If the demography is no longer 'inevitable,' do we still 'need' a 'Palestinian state'

Listen up those of you who think a 'Palestinian state' is a 'vital interest' of the State of Israel because otherwise we will have to make a choice between being a Jewish or a democratic state: The Jewish and Arab birth rates are converging.
However, after the first stage of demographic transition - a falling death rate, a persistently high birthrate and thus rapid population growth - invariably comes a second stage, in which birthrates fall. This is now happening within Israeli Arab society, and has been for some time. The average Israeli Arab woman is now having fewer than half the children she had in the 1960s, while the Jewish birthrate has recently stabilized and even risen. This is seen in the number of children actually born each year. In 2001, there were around 95,000 Jewish births in Israel and 41,000 Arab births. Just seven years later, in 2008, Jewish births had risen to over 117,000, but Arab births had declined to less than 40,000. In a period that constitutes barely a quarter of a generation, Arab births had fallen from around 30 percent of the total to around 25 percent. This has been a steady trend and, should it continue, it will only be a very short time before Jewish and Arab births each year are broadly proportionate to the overall balance of Jews and Arabs in the population as whole - that is, 4:1, or 80 percent and 20 percent, respectively.

...

None of the above takes account of the Arab population beyond the Green Line. Here the data are less reliable, but two things seem clear: Birthrates remain high, but they are falling fast. The number of births in the West Bank in 2003 suggested that Palestinian women there were having on average five children. Last year, that number was not much higher than three children, an astonishing transformation for so short a period of time.

...

For a favorable outcome, it would be prudent to concentrate on defusing not the "demographic time bomb," but the time bomb of ill-informed and misleading demographic scare-mongering.
Heh.

4 Comments:

At 8:32 PM, Blogger What is "Occupation" said...

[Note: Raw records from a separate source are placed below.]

Relaxed surfaces of Pd8Zn2P (C2/m)

Miller indices refer to the conventional cell with roughly a = 15.3 Å, b = 4.1 Å, c = 5.4 Å, beta = 106.5°. A slab's termination, or an adsorbate's site, needn't be the most stable one. Unless it was free, the lattice is the bulk crystal's, which may come from another functional.

A (20-1) slab (2 P, 16 Pd and 4 Zn atoms), relaxed in RPBE:
22
Lattice="4.2284 0 0 2.1142 8.0408 0 0 0 23.0292" pbc="T T F"
Pd 2.114 4.483 7.186
Zn 2.114 1.711 7.314
Pd 4.228 6.4 7.782
Pd 4.228 0.204 8.006
Pd 4.228 2.968 8.183
P 2.114 5.98 8.912
Pd 2.114 0.927 9.769
Pd 2.114 3.809 9.947
Pd 4.228 5.603 10.402
Zn 4.228 2.2 10.703
Pd 2.114 7.433 10.739
Pd 2.114 2.239 12.29
Zn 4.228 7.471 12.326
Pd 4.228 4.069 12.627
Pd 2.114 5.863 13.082
Pd 4.228 0.704 13.26
P 2.114 3.691 14.117
Pd 4.228 6.704 14.847
Pd 2.114 1.427 15.024
Pd 4.228 3.272 15.247
Zn 2.114 7.961 15.715
Pd 2.114 5.189 15.843

A (20-1) slab with H added as an adsorbate (1 H, 4 P, 32 Pd and 8 Zn atoms), relaxed in RPBE with the first 26 atoms held:
45
Lattice="2.1142 8.0408 0 -8.4568 0 0 0 0 23.0292" pbc="T T F"
Pd -6.343 4.483 5.936
Pd -2.114 4.483 5.936
Zn -6.343 1.711 6.064
Zn -2.114 1.711 6.064
Pd -4.228 6.4 6.532
Pd 0 6.4 6.532
Pd -4.228 0.204 6.756
Pd 0 0.204 6.756
Pd -4.228 2.968 6.933
Pd 0 2.968 6.933
P -6.343 5.98 7.662
P -2.114 5.98 7.662
Pd -6.343 0.927 8.519
Pd -2.114 0.927 8.519
Pd -6.343 3.809 8.697
Pd -2.114 3.809 8.697
Pd -4.228 5.603 9.152
Pd 0 5.603 9.152
Zn -4.228 2.2 9.453
Zn 0 2.2 9.453
Pd -6.343 7.433 9.489
Pd -2.114 7.433 9.489
Pd -6.343 2.239 11.04
Pd -2.114 2.239 11.04
Zn -4.228 7.471 11.076
Zn 0 7.471 11.076
Pd -4.215 4.055 11.383
Pd -0.024 4.053 11.378
Pd -6.343 5.839 11.82
Pd -2.119 5.885 11.841
Pd -4.21 0.695 12.004
Pd -0.015 0.704 12.043
P -2.149 3.738 12.836
P -6.311 3.698 12.878
Pd -4.24 6.624 13.636
Pd 0.024 6.905 13.601
Pd -6.273 1.422 13.749
Pd -2.186 1.578 13.809
Pd 0.046 3.23 14.013
Pd -4.253 3.517 14.075
Zn -8.402 0.029 14.51
Zn -2.154 7.952 14.484
Pd -6.513 5.25 14.607
Pd -1.917 5.206 14.602
H 0.019 5.235 14.692

A (20-1) slab with OH added as an adsorbate (1 H, 1 O, 4 P, 32 Pd and 8 Zn atoms), relaxed in RPBE with the first 26 atoms held:
46
Lattice="2.1142 8.0408 0 -8.4568 0 0 0 0 23.0292" pbc="T T F"
Pd -6.343 4.483 5.936
Pd -2.114 4.483 5.936
Zn -6.343 1.711 6.064
Zn -2.114 1.711 6.064
Pd -4.228 6.4 6.532
Pd 0 6.4 6.532
Pd -4.228 0.204 6.756
Pd 0 0.204 6.756
Pd -4.228 2.968 6.933
Pd 0 2.968 6.933
P -6.343 5.98 7.662
P -2.114 5.98 7.662
Pd -6.343 0.927 8.519
Pd -2.114 0.927 8.519
Pd -6.343 3.809 8.697
Pd -2.114 3.809 8.697
Pd -4.228 5.603 9.152
Pd 0 5.603 9.152
Zn -4.228 2.2 9.453
Zn 0 2.2 9.453
Pd -6.343 7.433 9.489
Pd -2.114 7.433 9.489
Pd -6.343 2.239 11.04
Pd -2.114 2.239 11.04
Zn -4.228 7.471 11.076
Zn 0 7.471 11.076
Pd -4.234 4.065 11.396
Pd 0.013 4.056 11.373
Pd -2.107 5.82 11.786
Pd -6.343 5.856 11.814
Pd -0.002 0.704 11.992
Pd -4.228 0.611 12.133
P -6.327 3.692 12.855
P -2.138 3.693 12.902
Pd -4.205 6.715 13.526
Pd -0.021 6.708 13.531
Pd -6.395 1.425 13.769
Pd -2.069 1.435 13.769
Pd -4.253 3.19 14.008
Pd 0.02 3.298 13.996
Zn -6.348 7.912 14.435
Pd -6.325 5.201 14.567
Pd -2.129 5.191 14.588
Zn -4.214 0.09 14.693
O -2.153 6.808 16.155
H -3.011 6.802 16.612

A (20-1) slab (4 P, 32 Pd and 8 Zn atoms), relaxed in RPBE with the first 26 atoms held:
44
Lattice="2.1142 8.0408 0 -8.4568 0 0 0 0 23.0292" pbc="T T F"
Pd -6.343 4.483 5.936
Pd -2.114 4.483 5.936
Zn -6.343 1.711 6.064
Zn -2.114 1.711 6.064
Pd -4.228 6.4 6.532
Pd 0 6.4 6.532
Pd -4.228 0.204 6.756
Pd 0 0.204 6.756
Pd -4.228 2.968 6.933
Pd 0 2.968 6.933
P -6.343 5.98 7.662
P -2.114 5.98 7.662
Pd -6.343 0.927 8.519
Pd -2.114 0.927 8.519
Pd -6.343 3.809 8.697
Pd -2.114 3.809 8.697
Pd -4.228 5.603 9.152
Pd 0 5.603 9.152
Zn -4.228 2.2 9.453
Zn 0 2.2 9.453
Pd -6.343 7.433 9.489
Pd -2.114 7.433 9.489
Pd -6.343 2.239 11.04
Pd -2.114 2.239 11.04
Zn -4.228 7.471 11.076
Zn 0 7.471 11.076
Pd -4.232 4.071 11.377
Pd 0.004 4.067 11.377
Pd -6.344 5.874 11.847
Pd -2.114 5.862 11.831
Pd -4.229 0.697 12.015
Pd 0 0.707 12.012
P -6.349 3.696 12.865
P -2.114 3.696 12.867
Pd -4.224 6.725 13.602
Pd -0.009 6.711 13.608
Pd -6.35 1.441 13.775
Pd -2.109 1.43 13.773
Pd -4.227 3.274 13.994
Pd -0.007 3.298 13.999
Zn -6.345 7.961 14.47
Zn -2.116 7.993 14.486
Pd -6.335 5.195 14.594
Pd -2.127 5.206 14.585

A (001) slab (2 P, 16 Pd and 4 Zn atoms), relaxed in RPBE:
22
Lattice="4.2284 0 0 2.1142 7.7768 0 0 0 23.9516" pbc="T T F"
Pd 4.228 2.617 7.276
Zn 4.228 5.794 7.94
Pd 2.114 4.248 8.074
Pd 2.114 0.835 8.212
Pd 2.114 6.893 8.978
P 4.228 1.484 9.244
Pd 4.228 3.809 9.8
Pd 2.114 2.222 10.622
Pd 4.228 6.552 10.807
Zn 2.114 4.901 10.893
Pd 4.228 0.628 11.416
Pd 4.228 4.389 12.535
Zn 2.114 0.115 13.059
Pd 2.114 6.241 13.145
Pd 2.114 2.795 13.329
Pd 4.228 1.207 14.152
P 4.228 3.532 14.708
Pd 4.228 5.9 14.973
Pd 2.114 4.181 15.739
Pd 2.114 0.769 15.877
Zn 2.114 6.999 16.011
Pd 4.228 2.4 16.675

A (001) slab with H added as an adsorbate (1 H, 4 P, 32 Pd and 8 Zn atoms), relaxed in RPBE with the first 30 atoms held:
45
Lattice="2.1142 7.7768 0 -8.4568 0 0 0 0 23.9516" pbc="T T F"
Pd -4.228 2.617 6.026
Pd 0 2.617 6.026
Zn -4.228 5.794 6.69
Zn 0 5.794 6.69
Pd -6.343 4.248 6.824
Pd -2.114 4.248 6.824
Pd -6.343 0.835 6.962
Pd -2.114 0.835 6.962
Pd -6.343 6.893 7.728
Pd -2.114 6.893 7.728
P -4.228 1.484 7.994
P 0 1.484 7.994
Pd -4.228 3.809 8.55
Pd 0 3.809 8.55
Pd -6.343 2.222 9.372
Pd -2.114 2.222 9.372
Zn -6.343 4.901 9.643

I favor a "Palestinian" state...

As soon as the Palestinians become Ghandi like towards Jews & Israel, renounce violence, pay restitution for all property damage, arrest, imprison and execute all war criminals that are guilty of crimes against humanity then they can have a state...

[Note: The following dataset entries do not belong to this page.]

Ni 4.056 8.43 13.921
Si 7.302 0.493 14.046
Ni -0.132 7.762 14.109
Ge -2.083 9.087 14.092
Si 2.164 7.221 14.44
Si 0.405 10.126 14.39
Ni -1.522 11.431 14.408
Ni 2.696 10.764 14.501
Ni 4.112 2.883 14.997
Ni -0.149 2.216 15.09
Si 6.403 3.521 15.108
Si 4.643 6.426 15.058
Ge 0.412 4.56 15.406
Ni 6.94 5.885 15.388
Si 2.174 1.696 15.452
Ni 2.752 5.217 15.577
Si 6.858 4.797 7.187
Ge 2.607 3.341 7.283
Ni 0.608 4.547 7.461
Ni 4.877 3.765 7.657
Ge 5.861 8.072 7.826
Ni 3.601 7.336 8.002
Ni -0.676 6.679 8.145
Si 4.095 10.637 8.127
Si 1.648 6.266 8.331
Si -0.195 9.036 8.301
Ni -2.135 10.345 8.518
Ni 2.059 9.643 8.591
Si 5.897 2.266 8.918
Si 4.079 5.362 8.942
Ni 3.57 1.962 8.99
Ni 7.787 1.012 9.142
Ge -0.165 3.332 9.215
Si 1.682 0.67 9.264
Ni 6.391 4.81 9.434
Ni 2.191 4.159 9.584
Ni 0.861 7.732 9.933
Si 1.422 11.351 9.853
Ni 5.213 7.03 10.083
Ge 3.231 8.338 10.056
Si 5.687 9.344 10.346
Si -0.997 6.498 10.404
Ni -0.425 10.076 10.462
Ni 3.746 10.691 10.454
Ni 1.35 8.763 15.975
Si 4.659 0.858 16.057
Ni 5.751 8.122 16.065
Ge 3.752 9.457 16.085
Ni 6.976 0.34 16.372
Si -2.222 10.478 16.37
Ni 0.096 11.087 16.485
Si -0.443 7.461 16.616
Ni 1.571 3.229 16.899
Ni 5.772 2.57 16.987
Si 3.886 4.032 17.245
Si 1.964 6.722 17.24
Ni 4.285 6.373 17.357
Si -0.367 1.994 17.544
Ni 0.138 5.401 17.566
Ge 6.232 5.186 17.724
Ni -1.169 9.205 17.835
Ni 3.079 8.511 18.018
Si 2.017 1.073 18.148
Ni 4.379 0.707 18.307
Ge 1.074 9.771 18.335
Si 5.293 8.32 18.354
Si 3.575 10.771 18.412
Ni -2.637 11.383 18.368
Ni 3.061 2.845 18.934
Ni 7.317 3.551 18.86
Si 1.048 3.88 19.067
Si 5.269 2.639 19.24

A (210) slab (12 Ge, 48 Ni and 36 Si atoms), relaxed in r2SCAN:
96
Lattice="8.4789 0 0 -0.008 11.2754 0 0 0 25.8263" pbc="T T F"
Ge 5.272 3.576 6.997
Si 1.029 4.841 7.174
Si 5.247 9.336 7.19
Si 1.031 10.412 7.217
Ni 3.25 4.641 7.37
Ni 7.438 9.552 7.42
Ni 3.228 10.249 7.442
Ni 7.51 3.822 7.473
Ge 0.02 7.715 8.176
Ni 1.974 6.551 8.43
Ni 6.133 7.537 8.37
Si 4.28 0.604 8.475
Ni 1.929 0.887 8.456
Ni 6.175 1.867 8.453
Si 0.013 2.107 8.455
Si 4.29 6.237 8.454
Ge 2.41 3.188 8.891
Si 6.655 5.295 8.905
Si 2.338 8.846 8.914
Si 6.585 10.9 8.953
Ni 4.771 3.962 9.395
Ni 0.452 4.589 9.416
Ni 4.628 9.564 9.442
Ni 0.394 10.228 9.462
Ni 7.705 1.045 10.436
Ni 3.513 1.737 10.433
Ni 7.796 6.694 10.387
Ni 3.468 7.375 10.351
Si 5.81 2.395 10.627
Si 1.608 6.05 10.642
Ge 5.84 8.005 10.637
Si 1.583 0.429 10.658
Ge 8.344 3.226 11.12
Si 4.104 5.248 11.086
Si 8.34 8.86 11.105
Si 4.085 10.883 11.127
Ni 2.249 3.901 11.342
Ni 6.442 4.624 11.272
Ni 2.209 9.537 11.26
Ni 6.466 10.235 11.325
Ni 5.184 1.054 12.419
Ni 0.903 7.357 12.385
Ni 0.961 1.717 12.459
Ni 5.192 6.665 12.465
Si 7.485 0.472 12.716
Si 3.241 2.334 12.682
Si 7.477 6.097 12.672
Ge 3.228 7.96 12.68
Ge 5.742 3.309 13.147
Si 5.729 8.936 13.144
Si 1.485 10.797 13.11
Si 1.493 5.173 13.155
Ni 8.066 3.913 13.441
Ni 3.777 4.605 13.361
Ni 8.008 9.553 13.367
Ni 3.786 10.215 13.407
Ni 2.503 1.035 14.501
Ni 6.721 7.369 14.484
Ni 6.761 1.732 14.566
Ni 2.528 6.646 14.554
Si 4.884 0.386 14.7
Si 0.629 2.409 14.721
Si 4.865 6.022 14.74
Ge 0.625 8.044 14.706
Ge 3.129 3.264 15.189
Si 7.362 5.22 15.184
Si 3.159 8.874 15.2
Si 7.386 10.84 15.169
Ni 1.173 4.576 15.44
Ni 5.456 9.533 15.393
Ni 1.265 10.225 15.391
Ni 5.502 3.895 15.475
Ni 0.097 1.041 16.364
Ni 4.342 1.706 16.385
Ni 0.039 6.68 16.411
Ni 4.198 7.308 16.432
Si 2.384 0.37 16.873
Si 6.632 2.423 16.912
Si 2.315 5.975 16.921
Ge 6.559 8.082 16.935
Ni 6.996 4.719 17.396
Si 4.68 5.032 17.373
Si 0.478 9.162 17.371
Ni 2.794 9.403 17.374
Ni 7.04 10.383 17.37
Si 4.689 10.666 17.351
Ni 2.837 3.733 17.456
Ge 0.471 3.554 17.65
Ni 5.741 1.02 18.385
Ni 1.532 1.718 18.407
Ni 1.459 7.448 18.353
Ni 5.72 6.629 18.457
Si 7.939 0.858 18.61
Si 3.722 1.934 18.637
Si 7.941 6.429 18.653
Ge 3.698 7.694 18.83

But we MUST play the game like the world demands us too...

Agree to talk, talk, talk and while we talk, keep killing the bad guys...

The truth? the fake nationalistic people called "palestinians" are a tool used by the arabs, now they are being used by the Islamic nitwits...

No difference really...

Just change the ball cap....

So in public, advocate a 2 state solution, talk talk talk...

and target, aim and fire....

 
At 9:30 PM, Blogger NormanF said...

The land for peace school was based on the argument that a new partition would help to preserve a Jewish majority in Israel from being overtaken by sheer Arab numbers. The latest study shows the "demographic time bomb" is in fact a dud. Israel could annex Judea, Samaria and Gaza and remain one third Arab for the next century. Of course the Arab numbers would be even less of a consequence if the Israeli government were to subsidize massive Arab emigration from the country. The real point is Israel does not need to amputate its heartland in order to counter a threat that in fact does not exist and will never exist.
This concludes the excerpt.